One of the reasons I have enjoyed evacuating the sefirot is that it so clearly allows me to see the common roots of Kabbalism and Sufism in a broadly Middle Eastern magico-mystical thinking that likely sinks its roots into prehistory (regionally and, if Gordon’s right, globally; speaking of dragons, yeah, we’re probably going to have a discussion about serpents in the near future, but that requires a detour through personal practice that I’m not quite sure how to get at for this format).
I am a little excited to see discussions undercutting notions of a language instinct a la Chomsky seeping out into semi-popular culture. In part, because if we ought to jettison the language instinct, we ought also to jettison ideas like the collective unconscious formulated by C. G. Jung. What makes one untenable makes the other untenable, too.
Back in my first year or so of graduate school, I attended a lecture on the importance of writing in mysticism. I wish I could remember the name of the woman, but it escapes me. I carried a copy of it around with me through a few moves, but there have been just one or two many sharp turns in my life since then; it fell off the proverbial truck.

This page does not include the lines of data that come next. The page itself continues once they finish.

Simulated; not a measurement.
{"formula": "BaY2In3", "space_group": "P4/mmm", "property": "relaxed structure and formation energy", "method": {"name": "r²SCAN", "program": "dft", "known_error": "On alloys and other crystals with few anions or none in our tests, it missed measured formation enthalpies by 0.05 eV per atom and volumes by 1.5% on average. Its competing phases and elements may have used any of our builds. Put on one zero, their energies agreed within 0.13 meV per atom in nine of ten, but about one magnetic run in fifty ended in another state."}, "notes": ["A learned potential took the relaxation's first steps, and DFT finished it. No distortion of lower symmetry was looked for, except any that an order of spins or orbitals brings, so the crystal may be unstable against one.", "The hull is built from a list of measured and predicted phases of these elements, in the same method. Most of those were relaxed by a learned potential and then loosely by DFT, which in a few left the potential's cell as it was.", "In our tests the cohesive energies of 22 transition metals missed by 0.4 eV per atom on average, and a compound carries its elements' errors in proportion.", "The states at the Fermi level are averaged over about 0.1 eV.", "A label such as In1 counts that element's sites, in the structure's order.", "Our list of phases has no other structure of this formula, so none was compared."], "structure": {"cell": {"a": 3.881, "c": 11.956}, "sites": [["Ba", "1a", 0, 0, 0], ["Y", "2g", 0, 0, 0.3479], ["In", "1d", 0.5, 0.5, 0.5], ["In", "2h", 0.5, 0.5, 0.2044]], "relaxed_in": "r²SCAN", "before_relaxation": {"source": "a calculated one from the Alexandria database", "space_group": "P4/mmm", "cell": {"a": 3.874, "c": 12.093}, "sites": [["Ba", "1a", 0, 0, 0], ["Y", "2g", 0, 0, 0.3483], ["In", "1d", 0.5, 0.5, 0.5], ["In", "2h", 0.5, 0.5, 0.2027]]}}, "values": {"formation_energy_eV_per_atom": -0.581, "energy_above_hull_meV_per_atom": 31, "cohesive_energy_eV_per_atom": 3.49, "band_gap_eV": 0.0, "states_at_fermi_level_per_eV_per_atom": 0.63, "unenhanced_sommerfeld_coefficient_mJ_per_K2_per_mol_of_atoms": 1.47, "density_g_per_cm3": 6.08, "volume_Å3_per_atom": 30.01, "magnetic_order": "none", "dimensions_of_bonding": 3, "is_polar": false, "nearest_neighbours_Å": {"Y–In": 3.24, "Ba–In": 3.68}, "neighbours": {"Ba": "8 In at 3.68 Å and 4 Ba at 3.88 Å", "Y": "8 In (4 at 3.24 and 4 at 3.29 Å) and 1 Y at 3.64 Å", "In1": "8 Y at 3.29 Å and 2 In at 3.53 Å", "In2": "4 Y at 3.24 Å, 1 In at 3.53 Å and 4 Ba at 3.68 Å"}, "lowest_mixture_of_other_formulas": [{"formula": "Y3In2", "space_group": "I4/mcm", "share_of_atoms": 0.556, "formation_energy_eV_per_atom": -0.592, "structure_is_by_analogy": true}, {"formula": "BaIn2", "space_group": "Imma", "share_of_atoms": 0.333, "formation_energy_eV_per_atom": -0.655, "structure_is_from": "the Materials Project"}, {"formula": "BaIn", "space_group": "Cmcm", "share_of_atoms": 0.111, "formation_energy_eV_per_atom": -0.579, "structure_is_from": "the Materials Project"}], "energy_above_that_mixture_meV_per_atom": 31}, "notes_on_the_results": {"notes": ["The formation energy is relative to bcc Ba, hcp Y (ferromagnetic in r²SCAN, unlike the real metal; the moments lower that metal by about 40 meV per Y atom) and tetragonal In.", "The relaxed crystal is itself among the listed phases, one from Alexandria.", "No lower state came from starting with parallel or opposed spins."]}, "run_times": {"relaxation_and_ground_state": ["The learned potential PET-MAD, first guess at the structure, which DFT may not use (6 atoms): 12 s on 4 vCPUs (AMD EPYC).", "r²SCAN single point, 13 runs: from 7 s (6 atoms, 243 k-points, light settings) to 18 s (12 atoms, 100 k-points, spin-polarised, light settings) on 4 vCPUs (AMD EPYC), summing to 2.6 min.", "r²SCAN single point (12 atoms, 128 k-points, spin-polarised, light settings): 10 s on 16 vCPUs (AMD EPYC).", "r²SCAN relaxation (6 atoms, 196 k-points, 4 steps): 12 s on 4 vCPUs (AMD EPYC).", "r²SCAN single point with band energies (6 atoms, 256 k-points, bands at 126 k-points): 11 s on 4 vCPUs (AMD EPYC).", "Together these used 15 vCPU-minutes."]}}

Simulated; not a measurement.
{"formula": "Ni3Pt7", "space_group": "P-1", "property": "relaxed structure and formation energy", "method": {"name": "r²SCAN", "program": "dft", "known_error": "On magnetic metals in our tests, it missed measured formation enthalpies by 0.08 eV per atom and volumes by 2% on average. Its competing phases and elements may have used any of our builds. Put on one zero, their energies agreed within 0.13 meV per atom in nine of ten, but about one magnetic run in fifty ended in another state."}, "notes": ["A learned potential took the relaxation's first steps, and DFT finished it. No distortion of lower symmetry was looked for, except any that an order of spins or orbitals brings, so the crystal may be unstable against one.", "The values with spin–orbit coupling rest on a further run, with no atom moved and the spins started along c. All the others leave it out.", "The hull is built from a list of measured and predicted phases of these elements, in the same method. Most of those were relaxed by a learned potential and then loosely by DFT, which in a few left the potential's cell as it was.", "In our tests the cohesive energies of 22 transition metals missed by 0.4 eV per atom on average, and a compound carries its elements' errors in proportion.", "The states at the Fermi level are averaged over about 0.1 eV.", "A label such as Ni1 counts that element's sites, in the structure's order.", "The formation energy is relative to ferromagnetic fcc Ni and fcc Pt.", "r²SCAN can give a metal moments that are too large, or that the real one lacks, and can choose the wrong order."], "structure": {"cell": {"a": 4.701, "b": 7.21, "c": 9.005, "alpha": 106.45, "beta": 101.19, "gamma": 95.75}, "sites": [["Ni", "2i", 0.0248, 0.1025, 0.2737], ["Ni", "2i", 0.0775, 0.2995, 0.8241], ["Ni", "2i", 0.1775, 0.7042, 0.925], ["Pt", "2i", 0.1155, 0.4953, 0.3634], ["Pt", "2i", 0.2189, 0.8997, 0.4685], ["Pt", "2i", 0.2609, 0.0999, 0.0146], ["Pt", "2i", 0.3231, 0.2993, 0.5751], ["Pt", "2i", 0.3511, 0.497, 0.1112], ["Pt", "2i", 0.4273, 0.7061, 0.6827], ["Pt", "2i", 0.463, 0.8944, 0.2163]], "relaxed_in": "r²SCAN", "before_relaxation": {"source": "a calculated one from the Alexandria database", "space_group": "P-1", "cell": {"a": 4.727, "b": 7.258, "c": 9.072, "alpha": 106.56, "beta": 100.61, "gamma": 95.89}, "sites": [["Ni", "2i", 0.0224, 0.0986, 0.2715], ["Ni", "2i", 0.0783, 0.3011, 0.8262], ["Ni", "2i", 0.1769, 0.7031, 0.9252], ["Pt", "2i", 0.1178, 0.4935, 0.365], ["Pt", "2i", 0.2183, 0.8997, 0.4695], ["Pt", "2i", 0.2633, 0.1008, 0.0182], ["Pt", "2i", 0.3244, 0.301, 0.5767], ["Pt", "2i", 0.3571, 0.498, 0.1139], ["Pt", "2i", 0.4244, 0.7081, 0.6823], ["Pt", "2i", 0.4639, 0.8941, 0.2174]]}}, "values": {"formation_energy_eV_per_atom": -0.076, "energy_above_hull_meV_per_atom": 39, "cohesive_energy_eV_per_atom": 5.45, "band_gap_eV": 0.0, "states_at_fermi_level_per_eV_per_atom": 0.97, "unenhanced_sommerfeld_coefficient_mJ_per_K2_per_mol_of_atoms": 2.29, "density_g_per_cm3": 18.08, "volume_Å3_per_atom": 14.16, "magnetic_order": "ferromagnetic", "kind_of_order_is_decided_in_this_method": true, "net_moment_μB_per_formula_unit": 5.2, "formation_energy_with_spin_orbit_eV_per_atom": -0.067, "band_gap_with_spin_orbit_eV": 0.0, "states_at_fermi_level_with_spin_orbit_per_eV_per_atom": 1.01, "dimensions_of_bonding": 3, "is_polar": false, "nearest_neighbours_Å": {"Ni–Pt": 2.57, "Pt–Pt": 2.64}, "neighbours": {"Ni1": "10 Pt at 2.60 to 2.78 Å and 2 Ni at 2.66 and 2.74 Å [cuboctahedron]", "Ni2 and Ni3": "9 Pt at 2.57 to 2.80 Å and 3 Ni at 2.66 to 2.76 Å [cuboctahedron]", "Pt1": "3 Ni (1 at 2.61, 1 at 2.64 and 1 at 2.68 Å) and 9 Pt at 2.70 to 2.86 Å [cuboctahedron]", "Pt2 and Pt6": "3 Ni at 2.64 to 2.78 Å and 9 Pt at 2.69 to 2.86 Å [cuboctahedron]", "Pt3 and Pt5": "6 Ni at 2.57 to 2.80 Å and 6 Pt at 2.64 to 2.83 Å [cuboctahedron]", "Pt4": "10 Pt at 2.70 to 2.83 Å and 2 Ni at 2.70 and 2.71 Å [cuboctahedron]", "Pt7": "5 Ni at 2.61 to 2.78 Å and 7 Pt at 2.66 to 2.83 Å [cuboctahedron]"}, "lowest_mixture_of_other_formulas": [{"formula": "NiPt2", "space_group": "I4/mmm", "share_of_atoms": 0.7, "formation_energy_eV_per_atom": -0.125, "structure_is_from": "Alexandria"}, {"formula": "Ni2Pt7", "space_group": "P-31m", "share_of_atoms": 0.3, "formation_energy_eV_per_atom": -0.093, "structure_is_from": "Alexandria"}], "energy_above_that_mixture_meV_per_atom": 39}, "measured": ["Measured on Pt0.7Ni0.3 (alloy, Fm-3m): formation enthalpy -7.238 kJ/mol (298 K, solid solution, from solid Pt and Ni).", "Measured on Pt0.7Ni0.3 (alloy, Fm-3m): formation enthalpy -0.07502 eV/atom (298 K, solid solution, from solid Pt and Ni)."], "notes_on_the_results": {"notes": ["Another structure of this formula, one from Alexandria in space group C2/m, lies 17 meV per atom below the crystal. That structure has a formation energy of −0.093 eV per atom and 14.1 Å³ per atom, and is listed with 10 atoms in its primitive cell. On its own mesh of k-points, that structure's gap is zero in r²SCAN."]}, "run_times": {"relaxation_and_ground_state": ["The learned potential PET-OMat, first guess at the structure, which DFT may not use (20 atoms): 9 s on 4 vCPUs (AMD EPYC).", "r²SCAN single point, 44 runs: from 17 s (20 atoms, 180 k-points, light settings) to 2.9 min (40 atoms, 96 k-points, spin-polarised, light settings) on 16 vCPUs, summing to 72 min.", "r²SCAN relaxation, 4 runs (spin-polarised): from 2.1 min (20 atoms, 330 k-points, 4 steps) to 2.7 min (40 atoms, 70 k-points, 5 steps) on 16 vCPUs (AMD EPYC), summing to 9.5 min.", "r²SCAN single point with band energies, 2 runs (20 atoms, 384 k-points, bands at 194 k-points, spin-polarised): 2.4 to 3.5 min each on 16 vCPUs.", "r²SCAN single point with density of states (20 atoms, 72 k-points, 576-point k-mesh for the density of states, spin-polarised): 86 s on 16 vCPUs (AMD EPYC).", "r²SCAN+SOC single point with density of states (20 atoms, 72 k-points, 576-point k-mesh for the density of states): 5.0 min on 16 vCPUs (AMD EPYC).", "Together these used 25 vCPU-hours."]}}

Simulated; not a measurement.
{"formula": "YPt2Cu2", "space_group": "I4/mmm", "property": "relaxed structure and formation energy", "method": {"name": "r²SCAN", "program": "our DFT code", "known_error": "On alloys and other crystals with few anions or none in our tests, it missed measured formation enthalpies by 0.05 eV per atom and volumes by 1.5% on average. Its competing phases and elements may have used any of our builds. Put on one zero, their energies agreed within 0.13 meV per atom in nine of ten, but about one magnetic run in fifty ended in another state."}, "notes": ["A learned potential took the relaxation's first steps, and DFT finished it. No distortion of lower symmetry was looked for, except any that an order of spins or orbitals brings, so the crystal may be unstable against one.", "The values with spin–orbit coupling rest on a further run, with no atom moved. All the others leave it out. In our tests on six compounds, our DFT code and VASP differed by 0.01 eV per atom on average in the coupling's effect on the formation energy.", "The hull is built from a list of measured and predicted phases of these elements, in the same method. Most of those were relaxed by a learned potential and then loosely by DFT, which in a few left the potential's cell as it was.", "In our tests the cohesive energies of 22 transition metals missed by 0.4 eV per atom on average, and a compound carries its elements' errors in proportion.", "The states at the Fermi level are averaged over about 0.1 eV.", "The formation energy is relative to hcp Y (ferromagnetic in r²SCAN, unlike the real metal; the moments lower that metal by about 40 meV per Y atom), fcc Pt and fcc Cu.", "Our list of phases has no other structure of this formula, so none was compared."], "structure": {"cell": {"a": 3.766, "c": 12.132}, "sites": [["Y", "2a", 0, 0, 0], ["Pt", "4e", 0, 0, 0.3909], ["Cu", "4d", 0, 0.5, 0.25]], "relaxed_in": "r²SCAN", "before_relaxation": {"source": "a calculated one from the Alexandria database", "space_group": "I4/mmm", "cell": {"a": 3.771, "c": 12.425}, "sites": [["Y", "2a", 0, 0, 0], ["Pt", "4e", 0, 0, 0.392], ["Cu", "4d", 0, 0.5, 0.25]]}}, "values": {"formation_energy_eV_per_atom": -0.637, "energy_above_hull_meV_per_atom": 93, "cohesive_energy_eV_per_atom": 5.29, "band_gap_eV": 0.0, "states_at_fermi_level_per_eV_per_atom": 0.28, "unenhanced_sommerfeld_coefficient_mJ_per_K2_per_mol_of_atoms": 0.67, "density_g_per_cm3": 11.7, "volume_Å3_per_atom": 17.2, "magnetic_order": "none", "formation_energy_with_spin_orbit_eV_per_atom": -0.608, "band_gap_with_spin_orbit_eV": 0.0, "states_at_fermi_level_with_spin_orbit_per_eV_per_atom": 0.31, "dimensions_of_bonding": 3, "is_polar": false, "nearest_neighbours_Å": {"Pt–Cu": 2.54, "Y–Pt": 2.97}, "neighbours": {"Y": "8 Pt at 2.97 Å [distorted cube]", "Pt": "4 Cu at 2.54 Å, 1 Pt at 2.65 Å and 4 Y at 2.97 Å", "Cu": "4 Pt at 2.54 Å and 4 Cu at 2.66 Å"}, "shortest_distances_of_other_pairs_Å": {"Y–Cu": 3.57, "Y–Y": 3.77}, "lowest_mixture_of_other_formulas": [{"formula": "YPt2", "space_group": "Cmcm", "share_of_atoms": 0.6, "formation_energy_eV_per_atom": -1.216, "structure_is_from": "our own calculations"}, {"formula": "Cu", "share_of_atoms": 0.4}], "energy_above_that_mixture_meV_per_atom": 93}, "notes_on_the_results": {"notes": ["The YPt₂ in the mixture lies 45 meV per atom below a measured form, which is in space group Fd-3m (COD 2310882).", "No lower state came from starting with parallel spins."]}, "run_times": {"relaxation_and_ground_state": ["The learned potential PET-MAD, first guess at the structure, which DFT may not use (5 atoms): 16 s on 4 vCPUs (AMD EPYC).", "Our DFT code, r²SCAN single point, 5 runs (5 atoms): from 5 s (400 k-points, light settings) to 12 s (100 k-points, spin-polarised) on 4 vCPUs (Intel Xeon), summing to 45 s.", "Our DFT code, r²SCAN relaxation (5 atoms, 400 k-points, 5 steps): 12 s on 4 vCPUs (Intel Xeon).", "Our DFT code, r²SCAN single point with band energies (5 atoms, 512 k-points, bands at 223 k-points): 21 s on 4 vCPUs (Intel Xeon).", "Our DFT code, r²SCAN single point with density of states (5 atoms, 243 k-points, 1,944-point k-mesh for the density of states): 15 s on 4 vCPUs (Intel Xeon).", "Our DFT code, r²SCAN+SOC single point with density of states (5 atoms, 243 k-points, 1,944-point k-mesh for the density of states): 18 s on 16 vCPUs (Intel Xeon).", "Together these used 12 vCPU-minutes."]}}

It was the late 1990s and she had come of age reading Derrida and De Man, but beneath the veneer of deconstruction there was an astounding core: for a group convinced of the ineffability and transcendence of the divine, mystics were obsessed with writing about it. It’s almost compulsive. Rather than a via negativa that opens to a pleroma, what if it only ever opens to a threatening negativa, which it is the work of writing to obscure?